On April 1, 2015, Ohio EPA Director Craig Butler announced his agency’s new approach to helping businesses achieve and maintain compliance with state environmental regulations. Many regulated businesses know what support services are available at the Ohio EPA, but unfortunately too many, particularly small businesses, do not have the resources to properly navigate between the Ohio EPA’s enforcement side and services side. Director Butler says he is now set to roll-out a “one-stop shop” for non-regulatory services, technical assistance and financial resources that he appropriately believes will be effective in improving environmental compliance in Ohio.
Effective May 1st, 2015, the Office of Compliance Assistance and Pollution Prevention (OCAPP) will merge with the Division of Environmental and Financial Assistance (DEFA). The consolidated department will retain the name of DEFA. This new department looks to improve internal operations as well as industry access to compliance support services including: loans and technical assistance for public wastewater and drinking water infrastructure, on-site assistance and training for small business compliance, identifying and implementing pollution prevention (P2) measures, funding for recycling of materials (such as glass, plastics, rubber and construction and demolition debris) and recognizing efforts of businesses making commitments to compliance through the Encouraging Environmental Excellence (E3) program.
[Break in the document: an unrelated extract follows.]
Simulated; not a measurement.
{"step": "cyclo[C(C(C)(CH))CHCHC(CH2)CHCH]* + O* → cyclo[C(C(C)2)CHCHC(CH2)CHCH]* + OH*", "face": "Ru(0001)", "about": "Part of a network of reactions for the thermal atomic layer deposition of Ru on itself. The slab was cut from the crystal at rev-vdW-DF2's lattice (a = 2.711, c = 4.276 Å), and is 6.4 Å thick, with its lowest 50% of atoms held. In rev-vdW-DF2's tests of this slab with Cl, CO and an adatom, a finer k-mesh than the energies' moved an energy of adsorption by up to 0.01 eV (0.5%), a wider cell (where the site was the same) by 0.01 eV (0.6%), and more held layers by 0.07 eV (3.3%), where the percentages are of those energies' mean size.", "method": "Plane-wave PAW DFT in our DFT code. rev-vdW-DF2 made the structures and vibrations, from starts that learned potentials proposed, and r²SCAN+rVV10, optB88-vdW and RPBE are single points on those structures. optB88-vdW is close kin to rev-vdW-DF2, so their agreement shows little, and RPBE has no dispersion, so it binds large fragments too weakly. A star marks what is adsorbed. Each fragment is alone in its cell on a clean face, where a film that grows is crowded and rough. Energies are electronic, with no zero-point energy unless they say so. The slab is Ru100, with its lowest 50 atoms held, in a cell of 1.59 nm² by 22.5 Å, with a dipole correction. Its k-mesh is 2×2 shifted for structures and 3×3 shifted for energies, which are extrapolated from a Gaussian smearing of 0.2 eV. Each energy had a search for lower electronic states. rev-vdW-DF2's also tested for a magnet, and the other methods have spin only where it found one. Reactants and products are each at their lowest found, and apart, from runs that aren't among those timed here. Atoms count as bonded within 1.22 times the sum of their covalent radii plus 0.1 Å, and hollows of different stacking aren't told apart.", "search": "The learned potential PET-MAD began 18 scans and 40 guesses with the bonds half made, and refined the lowest, which it also tried at 24 other places. Another learned potential climbed from 32 copies of the lowest tops. DFT tried 1 of the lowest paths, and a lower one may exist. Moves between sites and conformers are taken to be faster than the step. One calculator jumped between all these structures, which is the likely cause of any warning on its trajectory's energy.", "known_errors": ["Against 15 barriers of small molecules on Ru, Rh, Ir and NiAl, derived from measurements (three are those of functionals that match molecular beams, one of them RPBE), the mean absolute error was 0.41 eV (46% of the mean size) in rev-vdW-DF2, 0.50 (55%) in r²SCAN+rVV10, 0.35 (39%) in optB88-vdW and 0.16 (18%) in RPBE. On average rev-vdW-DF2 put the 7 from the gas 0.56 eV (77%) too low, the 5 splittings on the surface 0.29 eV (31%) too low and the 3 recombinations 0.28 eV (22%) too high. In rev-vdW-DF2, 29 differences between them of over 0.2 eV (0.87 on average) were 58% off, and 86% had the right sign. So rev-vdW-DF2 missed our pass mark (0.2 eV and 25%, with differences under 50% off and 85% right in sign). RPBE met it. Trends between faces are barely tested. No measured case had a halogen, a precursor or a large ligand, or was on Mo or a silicide.", "A random 162 steps were searched again on PET-MAD alone, about three times as hard and from another seed. In rev-vdW-DF2 its top was over 0.1 eV lower (about 14% of a typical barrier) in 24, and that much higher in 11. Only 10 of the lower ones were converged saddles that lead to the products, and those were at most 0.5 eV lower.", "As a test of the program alone, VASP made r²SCAN+rVV10 single points on the same structures for 83 steps of smaller fragments without spin. Its barriers differed from our DFT code's by a mean 0.003 eV (0.5% of their mean size), and by at most 0.01."], "outcome": "The top is a saddle that was converged on DFT's forces, with a negative curvature along its mode. DFT relaxations from its two sides gave the structures before and after it.", "top_above_the_reactants_eV": {"rev-vdW-DF2": 1.57, "r²SCAN+rVV10": 1.7, "optB88-vdW": 1.63, "RPBE": 1.57, "range": "0.13 eV, 8% of their mean size (0.13 eV without RPBE)"}, "reaction_energy_eV": {"rev-vdW-DF2": 0.62, "r²SCAN+rVV10": 0.66, "optB88-vdW": 0.65, "RPBE": 0.59, "range": "0.07 eV, 11% of their mean size (0.04 eV without RPBE)", "signs": "agree"}, "rates": {"about": "By transition-state theory, at kT/h over the highest in free energy of the top and the two sides, with no tunnelling, diffusion or count of equivalent paths. Where two fragments meet, a constant is per site, and is to be multiplied by both coverages. The adsorbate's atoms vibrate harmonically on a rigid slab, with imaginary modes and those under 50 cm⁻¹ raised to that, which understates the entropy of what is loosely bound.", "°C": [200, 300, 400], "forward": {"rev-vdW-DF2_zero_point_change_to_the_top_eV": -0.15, "rev-vdW-DF2_prefactor_over_the_top_at_300_°C_per_s": "1.2e+13", "log10_rate_constant_per_s": {"rev-vdW-DF2": [-2.1, 0.7, 2.6], "r²SCAN+rVV10": [-3.5, -0.5, 1.6], "optB88-vdW": [-2.7, 0.1, 2.1], "RPBE": [-2.0, 0.7, 2.6], "range": [1.5, 1.2, 1.0], "range_without_RPBE": [1.4, 1.2, 1.0]}}, "backward": {"rev-vdW-DF2_zero_point_change_to_the_top_eV": -0.14, "rev-vdW-DF2_prefactor_over_the_top_at_300_°C_per_s": "4.6e+12", "log10_rate_constant_per_s": {"rev-vdW-DF2": [4.0, 5.5, 6.6], "r²SCAN+rVV10": [3.0, 4.7, 5.9], "optB88-vdW": [3.7, 5.3, 6.4], "RPBE": [3.8, 5.3, 6.4], "range": [1.0, 0.8, 0.7], "range_without_RPBE": [1.0, 0.8, 0.7]}}}, "in_rev-vdW-DF2": {"apart": {"cyclo[C(C(C)(CH))CHCHC(CH2)CHCH]*": "C to 3 Ru; C to 1 Ru (×8); C to 2 Ru", "O*": "O to 3 Ru", "cyclo[C(C(C)2)CHCHC(CH2)CHCH]*": "C to 3 Ru (×2); C to 1 Ru (×7)", "OH*": "O to 3 Ru"}, "along_the_path": {"before": {"eV_against_the_top_on_the_structures_mesh": -1.45, "parting_C3–H4_Å": 1.1, "forming_H4–O18_Å": 2.48, "bonded": "C to 3 Ru; C to 1 Ru (×8); C to 2 Ru; O to 3 Ru"}, "top": {"eV_against_the_top_on_the_structures_mesh": 0.0, "parting_C3–H4_Å": 1.49, "forming_H4–O18_Å": 1.25, "bonded": "C to 3 Ru (×2); C to 1 Ru (×8); O to 3 Ru"}, "after": {"eV_against_the_top_on_the_structures_mesh": -0.74, "parting_C3–H4_Å": 3.25, "forming_H4–O18_Å": 0.97, "bonded": "C to 3 Ru (×2); C to 1 Ru (×7); O to 3 Ru"}}, "at_the_top": {"bonds_to_the_slab_Å": {"C1–Ru(s)": [1.99, 2.08, 2.1], "C2–Ru(s)": [2.06], "C3–Ru(s)": [2.02, 2.2, 2.25], "C5–Ru(s)": [2.54], "C6–Ru(s)": [2.21], "C8–Ru(s)": [2.3], "C10–Ru(s)": [2.2], "C11–Ru(s)": [2.24], "C14–Ru(s)": [2.32], "C16–Ru(s)": [2.21], "O18–Ru(s)": [2.05, 2.11, 2.3]}, "own_bonds_Å": {"C1–C2": 1.5, "C2–C3": 1.49, "C2–C5": 1.46, "C5–C6": 1.45, "C6–C8": 1.43, "C8–C10": 1.46, "C10–C11": 1.43, "C10–C14": 1.46, "C5–C16": 1.45, "C14–C16": 1.43, "H4–O18": 1.25}, "bader_charge_e": -1.98, "bader_charges_e": {"C1": -0.49, "C2": -0.08, "C3": -0.56, "C5": -0.04, "C6": -0.1, "C8": -0.1, "C10": -0.07, "C11": -0.15, "C14": -0.1, "C16": -0.1, "O18": -0.94}, "work_function_eV": {"clean": 5.29, "with_it": 4.69}, "d_band_centre_of_the_bonded_atoms_when_clean_eV": -1.46, "largest_move_of_a_slab_atom_Å": 0.14, "wavenumbers_cm-1": "1645i 96 145 190 243 286 304 312 318 349 371 382 416 448 459 470 501 534 579 597 625 643 676 708 726 756 779 795 832 858 901 902 942 955 995 1010 1067 1111 1200 1224 1236 1293 1314 1356 1379 1388 1413 1455 2991 3024 3028 3064 3076 3083", "structure_Å": "C1 0.00 0.00 1.29; C2 -0.12 1.35 1.92; C3 -1.32 2.10 1.44; H4 -2.05 3.34 1.85; C5 1.13 2.08 2.15; C6 2.38 1.36 2.26; H7 2.36 0.32 2.61; C8 3.62 2.05 2.21; H9 4.53 1.53 2.53; C10 3.67 3.51 2.18; C11 4.92 4.22 2.19; H12 4.91 5.27 2.51; H13 5.81 3.68 2.50; C14 2.40 4.22 2.20; H15 2.42 5.27 2.52; C16 1.15 3.53 2.25; H17 0.26 4.04 2.62; O18 -2.65 4.39 1.51; Ru(s) -1.31 -0.89 0.09; Ru(s) 1.48 -0.87 0.11; Ru(s) 0.13 1.55 -0.12; Ru(s) -2.66 1.43 0.08; Ru(s) -1.21 3.86 0.04; Ru(s) 2.89 1.46 0.11; Ru(s) 4.24 3.88 0.08; Ru(s) 1.46 3.92 0.11; Ru(s) -4.00 3.83 0.07; Ru(s) -2.60 6.17 0.05"}}, "notes": ["Whatever has over nine atoms other than H is in a wider cell than the rest. Each energy is taken against its own cell's clean slab."], "run_times": ["a search for a fragment's poses with the learned potential PET-MAD (117 atoms): 842 s on 16 vCPUs (AMD EPYC).", "a search for a step's saddles with the learned potential PET-MAD (118 atoms): 2,191 s on 16 vCPUs (AMD EPYC).", "rev-vdW-DF2 search for a saddle and its ends in our DFT code, with the learned potential PET-MAD choosing the steps (118 atoms): 1,019 s on 16 vCPUs (AMD EPYC).", "rev-vdW-DF2 relaxation of a slab in our DFT code (100 atoms): 82 s on 16 vCPUs (AMD EPYC).", "rev-vdW-DF2 single point on a slab in our DFT code, with a search for lower electronic states, 3 runs (100 to 118 atoms): 38 to 1,127 s each on 16 vCPUs (AMD EPYC).", "r²SCAN+rVV10 single point on a slab in our DFT code, with a search for lower electronic states, 2 runs (100 to 118 atoms): 295 to 347 s each on 16 vCPUs (AMD EPYC).", "optB88-vdW single point on a slab in our DFT code, with a search for lower electronic states, 2 runs (100 to 118 atoms): 97 to 149 s each on 16 vCPUs (AMD EPYC).", "RPBE single point on a slab in our DFT code, with a search for lower electronic states, 2 runs (100 to 118 atoms): 71 to 126 s each on 16 vCPUs (AMD EPYC).", "searches for saddles and their ends with a learned potential, and not DFT (118 atoms): 20 s on one shared H100.", "rev-vdW-DF2 force constants of an adsorbate by finite differences in our DFT code, 3 runs (118 atoms): 1,167 to 1,616 s each on 16 vCPUs (AMD EPYC)."]}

Director Butler envisions the new DEFA taking a more proactive approach to informing Ohio’s businesses of the services available within the Ohio EPA, as well as improving and expanding the range of services they provide. You can click here to learn more about how Ohio EPA is changing, and what its emphasis on customer service means for your business.
But don’t fret – the EPA’s Ohio Chamber-backed environmental audit program is not affected. This program allows companies to perform a self-audit on a facility, to correct any state or federal regulatory compliance issues, and then to voluntarily submit that report to Ohio EPA – and qualify for immunity from any civil penalties for the violations disclosed.